About this ebook
Fiction in Black Static 23
Time Keeping by V.H. Leslie
Hail by Daniel Kaysen
Electric Dreams by Carole Johnstone
Award Winner: The Harvesting of Jackson Cade by Robert Davies
For Their Own Ends by Joel Lane
Black Static is the successor to The Third Alternative magazine, which was founded in 1994. When TTA Press acquired Interzone in 2005 it was no longer necessary to publish science fiction and fantasy in The Third Alternative. Its replacement, Black Static, also contains original fiction and illustrations plus horror/dark fantasy related news and reviews of books, movies and DVDs. It is not celebrity oriented. This edition has the text of the print edition but some illustrations, graphics and advertisements are not present.
The title and strapline reference 'electronic voice phenomenon' (EVP), the noise found on recordings which some people interpret as the voices of ghosts. The film White Noise, starring Michael Keaton, could more accurately be called Black Static.
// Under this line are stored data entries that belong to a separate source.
DFT results

La2NbAg (space group R-3m); r²SCAN; heat of formation 0.08 eV/atom
hexagonal BaAl(BO$_3$)F$_2$ (BABF) (space group #176); r²SCAN; mean atomic volume 12.1 Å3/atom; vs observed: volume 12.12 Å³/atom (diffraction)
rhombohedral Be$_{11}$CN$_6$ (space group #146); r²SCAN; density 2.67 g cm⁻³; energy relative to competing phases 56 meV/atom; E$_{coh}$ 5.35 eV/atom
hexagonal YCuGe (space group #194); r2SCAN+rVV10; magnetic moment 0.00 μ_B/atom
trigonal LiFeSe$_2$ (11$\bar{2}$2) surface (space group #156); r2SCAN+rVV10 (remark: perhaps lowered by a distortion); surface formation energy 0.36 J/m2
tetragonal BaTi$_5$GaN$_2$ (space group #107); r²SCAN; mean atomic volume 15.6 Å3/atom
triclinic Tl$_2$Re$_3$Cl$_{18}$ ($\bar{1}$21) surface (space group #1); r2SCAN+rVV10; surface formation energy 0.15 J/m2
orthorhombic KBa$_2$SrCrTiRu$_2$O$_{12}$ (space group #67); r²SCAN; highest magnetic moment on any atom 2.13 μ_B; spontaneous magnetization 0.00 T; energy change from FM to the most stable non-FM ordering -251 meV per magnetic atom
orthorhombic HfZn$_3$ (space group #74); r²SCAN; lowest zone-centre optical mode frequency -12 1/cm; highest zone-centre vibrational wavenumber excluding the longitudinal-optical (LO) shift 203 1/cm
orthorhombic AlO(OH) (aluminum oxyhydroxide) (space group #29); HSE; calculated bandgap energy 7.88 eV
cubic Tl$_2$Sn$_2$S$_3$ (211) surface (space group #199); r2SCAN+rVV10; surface formation energy 0.31 J/m2
monoclinic Fe$_2$Ga$_2$VO$_8$ (space group #12); r2SCAN+U; highest magnetic moment on any atom 3.92 μ_B; spontaneous magnetization 0.08 T; energy change from FM to the most stable non-FM ordering -119 meV per magnetic atom
orthorhombic MnCoB$_2$ (space group #26); r²SCAN; density 7.01 g cm⁻³; energy relative to competing phases 63 meV/atom; E$_{coh}$ 5.40 eV/atom; density of states at the Fermi energy 0.39 per eV per atom
rhombohedral LaAl$_4$Si$_3$ (space group #166); r²SCAN; heat of formation -0.20 eV/atom
hexagonal Cu$_5$MnSc$_6$O$_{13}$ (space group #187); r2SCAN+U; E(trial's own order) − E(lowest order found, collinear or not) 19.1 meV per magnetic atom; stabilisation energy of non-collinear magnetic order at fixed crystal structure 14.1 meV per magnetic atom; spin-spin angle θ$_{ij}$ of the nearest noncollinear pair 120 deg; energy gain of noncollinear order over the lowest collinear state 13.7 meV per magnetic atom; noncoplanar stabilization energy relative to the most stable coplanar or collinear spin configuration 0.0 meV per magnetic atom; magnetization allowing for noncollinear spins 0.00 T
tetragonal Nb$_2$Tc (116) surface (space group #139); r²SCAN; work function φ 3.74 eV
triclinic W$_4$CrFePtCu (space group #2); r²SCAN; calculated bandgap energy 0.00 eV
Sr2CoSe4 (space group P21/c); r²SCAN; mean atomic volume 25.2 Å3/atom
orthorhombic Hf$_2$TiO$_5$ (space group #38); r2SCAN+U (remark: the magnetic order is undecided); highest magnetic moment on any atom 0.67 μ_B; spontaneous magnetization 0.09 T; abs((N_↑ − N_↓)/(N_↑ + N_↓)) at E$_F$ 59 %; energy change from FM to the most stable non-FM ordering 3 meV per magnetic atom
tetragonal Rb$_2$HgO$_2$ (space group #139); r²SCAN; bulk modulus 29 GPa
Nb3MnC (space group P4/nmm, #129); r²SCAN; heat of formation -0.23 eV/atom
tetragonal CoRhBi (space group #119); r2SCAN+rVV10; mean atomic volume 18.5 Å3/atom
BaNiH4 (space group Cmcm); r²SCAN; mean atomic volume 11.5 Å3/atom
monoclinic AuGaTiS$_4$ (space group #12); r2SCAN+rVV10; density 4.90 g cm⁻³; energy relative to competing phases 109 meV/atom; E$_{coh}$ 4.28 eV/atom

What makes the title even more suitable is that 'Black Static' is also Paul Meloy's British Fantasy Award winning story from The Third Alternative.
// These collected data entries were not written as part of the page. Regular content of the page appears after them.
WC gives SrMgS₂ (space group R3̄m) a conduction-band effective mass of 0.44 mₑ.
GLLB-SC gives SnZrSe₄ (space group I4̄) a conduction-band effective mass of 0.62 mₑ.
r2SCAN+D3(BJ) predicts that Sn₂S₃Se (space group Cm) (pressure: 3 GPa) (remark: doubtful) has a conduction-band effective mass of 0.31 mₑ.
r2SCAN+D3(BJ) gives BrF3 (space group Cmc21) (+0.5% biaxial strain in the (001) plane) a conduction-band effective mass of 1.48 mₑ.
GGA-PBE gives Ca₂BiBr (space group P6̄m2) a conduction-band effective mass of 0.10 mₑ.
GGA-PBEsol gives a two-dimensional crystal of NbSI₂ (remark: doubtful) a conduction-band effective mass of 0.31 mₑ.
r2SCAN+rVV10 gives FeC₂N₂Te₂ (space group C2/m) (remark: doubtful) a conduction-band effective mass of 0.60 mₑ.
DFT-LDA predicts that B₃AlIn₂N₆ (space group P31m) has a conduction-band effective mass of 0.33 mₑ.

The Third Alternative was never afraid to push the envelope, and nothing has changed in that regard. Black Static has earned much praise for its style, bravery, editorial and fiction content. Its stories are innovative and daring, never afraid to shock or disturb, yet always entertain.
The magazine publishes some of the finest Horror writers working today: Christopher Fowler, Afterlife creator/writer Stephen Volk, Lisa Tuttle, Nicholas Royle, Conrad Williams, Tony Richards, Scott Nicholson, Steve Rasnic Tem, Cody Goodfellow, Mélanie Fazi, Matthew Holness (creator and star of TV’s Garth Marenghi’s Darkplace), Michael Marshall Smith, Simon Clark, Graham Joyce, Gary McMahon, Alexander Glass, Joel Lane, to name just a few. Alongside these is a dazzling array of new talent such as Aliette de Bodard, Daniel Kaysen, Shannon Page, Roz Clarke, Ray Cluley, Sarah Totton, James Cooper, Nina Allan, Eric Gregory and many more.
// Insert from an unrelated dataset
Computed values

crystal & symmetry & case & method & remark & result \\
\hline
RbCrVCl6 & P312 & (11-20) surface, 6.2 Å film & PBEsol & - & net magnetic moment μ 0.67 μB/atom \\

A unique fiction magazine requires unique presentation and Black Static delivers on this front too, thanks to the extraordinary original artwork of artist like David Gentry and Ben Baldwin along with a design that delights in breaking rules.
Every issue contains a striking news feature called White Noise, compiled by Peter Tennant. Pete also supplies all the magazine's book reviews in his Case Notes column which runs to at least fourteen pages and includes interviews, sidebars and factoids. Tony Lee reviews the latest DVD/Blu-ray releases in his Blood Spectrum Column. Christopher Fowler, Stephen Volk and Mike O'Driscoll supply thought-provoking comment columns, and every issue gives away lots of free stuff.
Black Static is published bimonthly, in alternate months to Interzone (we offer a discounted joint subscription to both print magazines). You can subscribe to the print version using the TTA Press website's shop.
TTA Press
TTA Press is the publisher of the magazines Interzone (science fiction/fantasy) and Black Static (horror/dark fantasy), the Crimewave anthology series, TTA Novellas, plus the occasional story collection and novel.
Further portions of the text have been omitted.